Grade Range
6th-8th
Group Size
2-4 students
Active Time
110 minutes
Total Time
110 minutes
Area of Science
Space Exploration
Key Concepts
Gravity, engineering process
Learning Objectives
  • Understand the iterative nature of engineering design.
  • Give examples to illustrate that gravitational interactions are attractive and depend on the masses of the interacting objects.
  • Give examples to illustrate that gravitational interactions are only noticeable when the mass of at least one of the interacting objects is large.
  • Explain the descent of a paper helicopter in terms of gravity and lift.
Credits
Sabine De Brabandere, PhD, Science Buddies

Overview

Space exploration poses many challenges. In this lesson, students will explore how flying a helicopter on Mars is different from flying a helicopter on Earth due to the difference in the helicopter's weight on Mars and the thin Martian atmosphere. Students will follow the engineering design process to design and build paper helicopters that might be able to fly on Mars. Before testing their different helicopter designs, students will revisit the concept of gravity, and apply their knowledge to the challenge at hand.

* **Assignment**
According to the lesson overview on paper helicopters and Mars, what will students revisit before testing their different helicopter designs?

* **Provided data**
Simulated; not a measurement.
{"formula": "Na2ScReO6", "space_group": "R-3", "property": "band gap", "method": {"name": "HSE06, without phonons or spin–orbit coupling, but for the values that name the coupling", "program": "dft", "known_error": "In our tests on 25 oxides of early transition metals to which it gave 2 to 4 eV, HSE06 missed the measured gap, mostly an edge of absorption, by 0.4 eV on average, and was usually too wide."}, "notes": ["HSE06's band edges were sought on its k-mesh, at points where the ground state's bands lie at or near their edges, and where its own levels pointed to a narrower gap. So a place that symmetry doesn't fix is usually taken from those bands, and is only rough.", "The change that spin–orbit coupling makes to the gap is from HSE06 made self-consistent with it.", "Coordinates of k are in the reciprocal axes of the conventional cell."], "structure": {"cell": {"a": 5.482, "c": 13.49}, "sites": [["Na", "6c", 0, 0, 0.2528], ["Sc", "3a", 0, 0, 0], ["Re", "3b", 0, 0, 0.5], ["O", "18f", 0.0208, 0.4421, 0.2463]], "relaxed_in": "r²SCAN", "starting_structure": "a calculated one from the Alexandria database"}, "values": {"band_gap_eV": 2.91, "gap_type": "indirect, but nearly direct", "valence_top_at": "near k = (0, 0.18, 0.12)", "conduction_bottom_at": "zone-boundary point k = (0, 0.5, 1)", "least_direct_gap_eV": 2.92, "least_direct_gap_at": "zone-boundary point k = (0, 0.5, 1)", "band_gap_with_spin_orbit_eV": 2.85, "gap_type_with_spin_orbit": "direct, or nearly so", "least_direct_gap_with_spin_orbit_eV": 2.85}, "ground_state": {"method": "r²SCAN", "program": "dft", "energy_above_hull_meV_per_atom": 35, "band_gap_eV": 1.98, "band_gap_with_spin_orbit_eV": 1.92, "magnetic_order": "none"}, "run_times": {"this_property": ["HSE06 single point with band energies, 2 runs (10 atoms): 15 s (3×3×3 k-mesh, bands at 2 k-points) and 25 s (98 k-points, bands at 3 k-points) on 16 vCPUs (Intel Xeon).", "HSE06+SOC single point with band energies (10 atoms, 3×3×3 k-mesh, bands at 2 k-points): 68 s on 16 vCPUs (Intel Xeon).", "Together these used 29 vCPU-minutes."]}}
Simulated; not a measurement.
{"formula": "Co2PtS4", "space_group": "Fd-3m", "property": "band gap", "method": {"name": "HSE06, without phonons or spin–orbit coupling, but for the values that name the coupling", "program": "dft", "known_error": "In our tests HSE06 closed several narrow gaps, of up to 0.3 eV, and an optical one of 0.75 eV. A zero can also be false where the real crystal has a lower symmetry."}, "notes": ["The calculation keeps the crystal's symmetry, so it could miss a gap that needs orbitals or charges to order, or atoms to pair."], "structure": {"origin_choice": 2, "cell": {"a": 9.507}, "sites": [["Co", "16c", 0, 0, 0], ["Pt", "8b", 0.375, 0.375, 0.375], ["S", "32e", 0.2356, 0.2356, 0.2356]], "relaxed_in": "r²SCAN", "starting_structure": "a guess, made by putting other elements into another crystal's structure, and relaxing or resizing it with learned potentials"}, "values": {"band_gap_eV": 0.0, "band_gap_with_spin_orbit_eV": 0.0}, "ground_state": {"method": "r²SCAN", "program": "dft", "energy_above_hull_meV_per_atom": 73, "band_gap_eV": 0.0, "band_gap_with_spin_orbit_eV": 0.0, "magnetic_order": "none"}, "notes_on_the_results": {"notes": ["When HSE06 is made self-consistent with spin–orbit coupling, there is still no gap."]}, "run_times": {"this_property": ["HSE06 single point with band energies (14 atoms, 4×4×4 k-mesh, bands at 4 k-points): 92 s on 16 vCPUs (AMD EPYC).", "HSE06 single point (14 atoms, 4×4×4 k-mesh): 35 s on 16 vCPUs (AMD EPYC).", "r²SCAN+SOC single point with band energies (14 atoms, 5×5×5 k-mesh, with a search for the band edges over many further k-points): 11 s on 16 vCPUs (AMD EPYC).", "HSE06+SOC single point with band energies (14 atoms, 4×4×4 k-mesh, bands at 2 k-points): 4.0 min on 32 vCPUs (AMD EPYC).", "Together these used 2.7 vCPU-hours."]}}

* **Exercise result**
The concept of gravity.